By Robert Spencer via Jihad Watch and Catholic News Service

What killed the world’s conscience and rendered it indifferent to the plight of Christians in the Middle East? Well, when it comes to Cardinal Bechara Rai’s brother bishops in the West, it was the desire for a fruitless and self-defeating “dialogue” with Muslims that gave the appearance of genuine interfaith harmony, albeit without a scintilla of reality.

Not only did Western bishops waste their time having coffee with imams and being subjected to slyly couched dawah, but in the service of this useless exercise, they ruthlessly suppressed any genuine discussion of the persecution of Middle Eastern Christians, and the real causes of that persecution.

This notorious quote from Robert McManus, Roman Catholic Bishop of Worcester, Massachusetts, February 8, 2013, sums it up: “Talk about extreme, militant Islamists and the atrocities that they have perpetrated globally might undercut the positive achievements that we Catholics have attained in our inter-religious dialogue with devout Muslims.” But McManus, except in the sense that he was foolish enough to state baldly and explicitly that he would not allow discussion of Christian persecution because it might harm the dialogue, was not singular in this.
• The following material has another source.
{"title": "HBr breaking the Si–C back bond of (*C)₃Si(OH), on 4H-SiC(0001), with one OH on each top Si atom", "sort": "cleavage of a back bond", "process": "chemical etching, by neutral molecules or atoms in a vacuum, with no ions, light or solvent", "equation": "(*C)₃Si(OH) + HBr(g) → (*C)₂SiBr(OH) + *CH", "notation": "A star marks an atom that is bound to the rest of the solid, a dot a dangling bond, and (g) one molecule or atom in the gas.", "surface": "4H-SiC(0001), with one OH on each top Si atom.", "molecules": ["HBr, hydrogen bromide"], "series": [{"series": "A molecule breaks one of a surface atom's bonds (the proton's relay: none; the surface: 4H-SiC(0001), with one OH on each top Si atom; the site: 1; the bond: to *C (a back bond); the atom's end groups: (OH); the atom's bonds to the solid: 3)", "what_changes": "the etchant", "here": "HBr"}, {"series": "A molecule breaks one of a surface atom's bonds (the etchant: HBr; the proton's relay: none; the atom's end groups: (OH); the atom's bonds to the solid: 3; the kind of bond: one to the solid)", "what_changes": "the surface and its site, and where an atom has unlike bonds the one that breaks", "here": "4H-SiC(0001), with one OH on each top Si atom; site 1; (*C)₃Si(OH); bond to *C (a back bond)"}], "method": {"slab": "The slab was cut from the bulk crystal, with 4 bilayers and an H-capped back. The lowest bilayer and its H are held. The best arrangements from annealing with the learned potential PET-MAD-S were at most 0.01 eV lower in DFT. For this record DFT relaxed all but the 36 held atoms of the slab's 132 (Si₄₈C₄₈H₂₄O₁₂), in a periodic cell of 10.65 by 10.65 Å at 120° (0.98 nm²) that is 27.5 Å high. The cell's sides and the held atoms' places were set beforehand, with our DFT code, another plane-wave PAW code.", "dft": "Plane-wave PAW DFT in VASP 6.6.1, with a cutoff of 500 eV, the Γ point alone, Gaussian smearing of 0.01 eV and a dipole correction. Each gas is one molecule in a box, at the same cutoff. The PAW datasets are VASP's Br_GW, C_GW_new, H_GW, O_GW_new and Si, whose projectors are applied in real space on slabs. Structures were converged on r²SCAN+rVV10's own forces, to 0.03 eV/Å unless a doubt says otherwise, by our optimiser, in which a learned potential only chooses the next point. Each energy is then a single point from a fresh start, with its total moment held at a whole number. Where a closed shell on a slab had orbitals that polarise easily, or a narrow gap, a start with opposed moments was tried too, and a triplet if that won, if the gap was narrow or, in r²SCAN+rVV10, if one atom had filled and empty levels close together. A molecule with a small gap was tried at other total moments. Other methods began from r²SCAN+rVV10's moments, and on a slab kept an open shell's total. The lowest state is given, and that search can miss a lower one. The values in HSE06-D3(BJ), rev-vdW-DF2 and RPBE are such single points on r²SCAN+rVV10's structures, and not those methods' own minima or saddles. RPBE has no dispersion term, so can put a state that dispersion binds, as it does a large adsorbed molecule, far too high. Short launches in RPBE start each run, seed its spins, and print the charges of r²SCAN+rVV10's orbitals, which they then hold still. Their energies and forces, of which VASP can warn, aren't used.", "search": "Paths were searched with the potential PET-MAD (PET-MAD-S 1.6, learned from r²SCAN without spin), with D3(BJ) added. From 3 choices of reacting atoms it relaxed 158 poses with the bonds half made, tried to climb from 8 of them to saddles, and drove the bonds from 16 other starts, and found 10 paths, repeats included. 6 of the lowest paths were then tried in DFT. The record gives one that runs downhill from the gas if there is one, and otherwise the lowest, preferring those without side reactions. Each saddle has a negative curvature in DFT, and was followed down on both sides. A lower path, or another reaction altogether, may exist. Any barrier between the gas and the path's start wasn't searched for in DFT. Beside those counts, a second search from 25 new starts, with another learned potential, offered DFT two further paths. The lowest product was also sought by a second search, from new starts.", "zero_point_terms": "They are harmonic, from the vibrations of 11 atoms at and around the reacting bonds, with all the others held. DFT's are from central differences of 0.03 Å, which soften the turning of an X–H, so that a free H₂'s or HF's reads up to about 200i cm⁻¹. By an estimate on 1,800 cases, that moves a zero-point term by at most 0.02 eV (about 2% of a usual barrier), and a rate by over 0.3 decades in 4% of those with rates, and by 0.9 at most."}, "known_errors": ["Where 19 saddles from the same search were set against experiments, mostly for small molecules on silicon and metals, r²SCAN+rVV10's energy from the gas was off by 0.38 eV on average (76% of their mean size), and too low in 18. Against seven measured activation energies of eliminations from silanes, halodisilanes and germanes in the gas, r²SCAN+rVV10 with zero-point terms was off by 0.18 eV on average (8%), and missed our mark on the changes between like reactions (0.28 eV off, or about 100% of their mean size). On those molecules ωB97M-V (7%) and CCSD(T) (5%) met our marks. The highest step of one atom's removal didn't predict the measured activation energies of eight whole etches of Si and SiO₂, and missed our mark. Four of those, all by halogens or their atoms, had a stage for which no path to a stable product was found, and the other four were off by 1.0 eV on average (about 80%). These checks, and any counts of repeated searches, are from calculations in our DFT code, another code. The quickest 15 of 28 steps that were searched afresh in both codes had the same outcomes, and their r²SCAN+rVV10 barriers and other energies differed by a mean 0.012 eV (about 1%), and at most 0.04 eV. The other 13 are pending.", "In a random 32 steps with a whole barrier, a harder search from another seed moved that by a mean 0.02 eV (2%), and lowered no highest saddle by over 0.05 eV. Of eight with a partial or stray path, it lowered one by 1.05 eV (75% of those barriers' mean). Of 11 with no barrier, it gave a saddle in one. Of 127 steps that were searched with several choices of relay for the proton, which can't change the reaction energy, missed lower forms made that differ by over 0.1 eV (15% of its mean size) in seven, and by over 0.4 eV in two.", "Energies are electronic ones, extrapolated to no smearing, with no zero-point, thermal or entropy terms and no spin–orbit coupling. They hold for this slab and coverage, and the slab's size wasn't varied for this case."], "doubts": ["The full, ordered layer is an idealised ending. It ends on a hexagonally stacked bilayer, which is one of this polytype's two sorts of terrace."], "reacting_bonds": {"mechanism_searched": "The reacting Si atom gains Br, and the C atom from which it parts gains H.", "site_and_mechanism": "directly", "bonds_to_form": ["Si85–Br133", "C82–H134"], "bonds_to_break": ["Br133–H134", "Si85–C82"]}, "outcome": "Two saddles were found on the path.", "values": [{"quantity": "barrier", "definition": "The energy of saddle 2 less that of the path's start. It's the path's largest rise from a minimum to a later saddle.", "eV": {"r²SCAN+rVV10": 3.71, "HSE06-D3(BJ)": 3.8, "rev-vdW-DF2": 3.63, "RPBE": 4.23}, "agreement": "The slab's 3 methods with dispersion span 0.17 eV, or 5% of r²SCAN+rVV10's value.", "zero_point_term_to_add_eV": {"r²SCAN+rVV10": 0.03}}, {"quantity": "saddle's energy from the gas", "definition": "The energy of saddle 2 less that of the reactants apart. It's negative where the saddle lies below the gas's level.", "eV": {"r²SCAN+rVV10": 3.39, "HSE06-D3(BJ)": 3.47, "rev-vdW-DF2": 3.35, "RPBE": 4.27}, "agreement": "The slab's 3 methods with dispersion agree on the sign, and span 0.12 eV, or 4% of r²SCAN+rVV10's value. RPBE, without dispersion, has the same sign as r²SCAN+rVV10.", "zero_point_term_to_add_eV": {"r²SCAN+rVV10": 0.07}}, {"quantity": "reverse barrier", "definition": "The energy of saddle 1 less that of intermediate 1. It's the largest such rise on the way back from the path's end.", "eV": {"r²SCAN+rVV10": 0.74, "HSE06-D3(BJ)": 0.85, "rev-vdW-DF2": 0.61, "RPBE": 0.9}, "agreement": "The slab's 3 methods with dispersion span 0.24 eV, or 32% of r²SCAN+rVV10's value.", "zero_point_term_to_add_eV": {"r²SCAN+rVV10": -0.1}}, {"quantity": "largest rise", "definition": "Each method's own largest rise from one state to a later one, between the reactants and the products, among the states that it calculated. In r²SCAN+rVV10 it's from the path's start to saddle 2.", "eV": {"r²SCAN+rVV10": 3.71, "HSE06-D3(BJ)": 3.8, "rev-vdW-DF2": 3.63, "RPBE": 4.27}, "agreement": "The slab's 3 methods with dispersion span 0.17 eV, or 5% of r²SCAN+rVV10's value.", "zero_point_term_to_add_eV": {"r²SCAN+rVV10": 0.03}}, {"quantity": "adsorption energy", "definition": "The energy of the path's start less that of the reactants apart. It's negative where the gas binds, before it reacts. Only places near the reacting sites were searched.", "eV": {"r²SCAN+rVV10": -0.32, "HSE06-D3(BJ)": -0.33, "rev-vdW-DF2": -0.28, "RPBE": 0.05}, "agreement": "The slab's 3 methods with dispersion agree on the sign, and span 0.05 eV, or 16% of r²SCAN+rVV10's value. RPBE, without dispersion, has the opposite sign to r²SCAN+rVV10.", "zero_point_term_to_add_eV": {"r²SCAN+rVV10": 0.04}}, {"quantity": "reaction energy", "definition": "The energy of the path's end less that of the reactants apart. It's negative where the step releases energy. The product is the minimum in which this path ends, and may not be the lowest.", "eV": {"r²SCAN+rVV10": 3.04, "HSE06-D3(BJ)": 2.97, "rev-vdW-DF2": 3.02, "RPBE": 4.13}, "agreement": "The slab's 3 methods with dispersion agree on the sign, and span 0.07 eV, or 2% of r²SCAN+rVV10's value. RPBE, without dispersion, has the same sign as r²SCAN+rVV10.", "zero_point_term_to_add_eV": {"r²SCAN+rVV10": 0.12}}], "rate_constants": {"about": "log₁₀ of rates in s⁻¹ over one saddle at one site, by harmonic transition-state theory. Each takes its method's energies, and r²SCAN+rVV10's quantum vibrations of the atoms that the zero-point terms cover, with those under 50 cm⁻¹ raised to that. The spread is that of the methods with dispersion. It isn't the whole error, since tunnelling, other paths, anharmonic motion and the other atoms' entropy are left out. None is given where a barrier is too low for the theory, or from a molecule that the method binds by under 3kT. They haven't been checked against measurements, and aren't rates of growth or etching.", "tables": [{"of": "From the gas over saddle 2. It's for a free site and an ideal gas at 1 Torr, and holds while adsorbed molecules mostly desorb again. None is given where they would mostly fill the site.", "rates": [{"celsius": 25, "log10_per_second": {"r²SCAN+rVV10": -56.4, "HSE06-D3(BJ)": -57.9, "rev-vdW-DF2": -55.8, "RPBE": -71.4}, "spread_in_decades": 2.1}, {"celsius": 250, "log10_per_second": {"r²SCAN+rVV10": -31.4, "HSE06-D3(BJ)": -32.2, "rev-vdW-DF2": -31.0, "RPBE": -39.9}, "spread_in_decades": 1.2}, {"celsius": 600, "log10_per_second": {"r²SCAN+rVV10": -18.0, "HSE06-D3(BJ)": -18.5, "rev-vdW-DF2": -17.8, "RPBE": -23.1}, "spread_in_decades": 0.7}]}, {"of": "From the path's start over saddle 2. The molecule can desorb instead, so this doesn't rank gases by how readily they react.", "rates": [{"celsius": 25, "log10_per_second": {"r²SCAN+rVV10": -51.4, "HSE06-D3(BJ)": -53.0, "rev-vdW-DF2": -50.2, "RPBE": null}, "spread_in_decades": 2.8}, {"celsius": 250, "log10_per_second": {"r²SCAN+rVV10": -24.3, "HSE06-D3(BJ)": -25.3, "rev-vdW-DF2": -23.6, "RPBE": null}, "spread_in_decades": 1.7}, {"celsius": 600, "log10_per_second": {"r²SCAN+rVV10": -10.0, "HSE06-D3(BJ)": -10.5, "rev-vdW-DF2": -9.5, "RPBE": null}, "spread_in_decades": 1.0}]}, {"of": "Backwards from intermediate 1 over saddle 1.", "rates": [{"celsius": 25, "log10_per_second": {"r²SCAN+rVV10": 1.7, "HSE06-D3(BJ)": -0.2, "rev-vdW-DF2": 3.9, "RPBE": -1.1}, "spread_in_decades": 4.1}, {"celsius": 250, "log10_per_second": {"r²SCAN+rVV10": 6.5, "HSE06-D3(BJ)": 5.4, "rev-vdW-DF2": 7.8, "RPBE": 4.9}, "spread_in_decades": 2.4}, {"celsius": 600, "log10_per_second": {"r²SCAN+rVV10": 9.1, "HSE06-D3(BJ)": 8.5, "rev-vdW-DF2": 9.9, "RPBE": 8.2}, "spread_in_decades": 1.4}]}]}, "notes": ["Where two minima follow each other on the path, the saddle between them wasn't located. They can differ in conformation or in bonding.", "A separate search over sites and conformers found no product of this equation alone that lies more than 0.05 eV below this path's."], "states": {"about": "All of these are r²SCAN+rVV10's, unless a key names another method. An atom's number is its place in the cell, and a bonded neighbour is any atom within about 1.3 times the sum of the covalent radii, which at a saddle can be a mere contact. Energies count from the surface before the step, with any arriving gas far away. An imaginary wavenumber is from DFT's curvature along a direction that the optimiser's model gave, so its size is roughly a lower limit. One under about 200 cm⁻¹ is only rough, as these forces ripple with the grid, and in tests such values were up to about 55% larger than our DFT code's. Stiff vibrations are the harmonic ones above 1300 cm⁻¹, of the atoms around the reacting bonds alone. A slab's gap and edges are those of the whole thin slab at its k-points, surface states and underside included, so they aren't the material's own. Where a molecule has no bound empty level, its LUMO is a state of its box. The dipole is the whole cell's, and is positive where its positive end is on top. Bader's charges are from VASP's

His statement was an expression of the U.S. bishops’ party line — one that is fostering ignorance and complacency about the jihad threat among Catholics and other Christians in the West, and ensuring that the future of the Church in the West will resemble the present day of the Church in the Middle East.

“In Syria, Maronite patriarch denounces ‘death of the world’s conscience,’” Catholic News Service, June 8, 2015:

DAMASCUS, Syria (CNS) — Lebanon’s Maronite Catholic patriarch, visiting war-torn Syria, condemned “the death of the world’s conscience” in its response to the violence in the Middle East.

In a homily June 7 at the Maronite Cathedral of St. Anthony in Damascus, Cardinal Bechara Rai also issued a call for peace, “for stopping the war, for political solutions and for the honored return” of the 12 million Syrians who have been uprooted by the country’s four-year civil war.

“We condemn injustice, the death of the world’s conscience and all those who provide arms and money for sabotage, destruction, killing and displacement,” Cardinal Rai said.

Following Mass, the patriarch inaugurated a new Maronite social center. His pastoral visit to the Syrian capital also included attending the inauguration of the Greek Orthodox patriarchate and participating in the annual meeting June 8 of the Catholic and Orthodox Eastern patriarchs.

The religious leaders chose to meet this year in Damascus instead of Lebanon to reassure Middle East Christians troubled by war and displacement.

“We will reflect together, we unite in thought, word and deed, bringing together the concern of our people in Syria and Iraq as well as in various countries of the Middle East … in the hope that this Way of the Cross is followed by the Resurrection,” Cardinal Rai said of the patriarchs’ meeting.

“We carry the cause of all Christians, people of Syria, Iraq, Palestine and Yemen and any country that suffers,” the cardinal said.

The dhimmi cardinal appears to have punctiliously omitted Israel. The jihad against the Jews doesn’t count.

“We, the five Eastern patriarchs, are here to pray for peace. We pray for peace in Syria and the region; we pray for the dead conscience of the international community. We pray for a peaceful resolution of the crisis in Syria, and that Syrians — Christians and Muslims — remain attached to their land, and for the return to their homes in dignity, of those that the war displaced.”

Cardinal Rai also urged the faithful to persevere and hold on to hope, despite numerous atrocities.

“Despite proponents of war, those who fund (it) and mercenaries who make a trade and profit, I am convinced that this wave of violence is fleeting. We are invited to hold on. Many have shed their blood, many were martyred but their blood was not shed in vain. Many also have been forced to flee,” he said.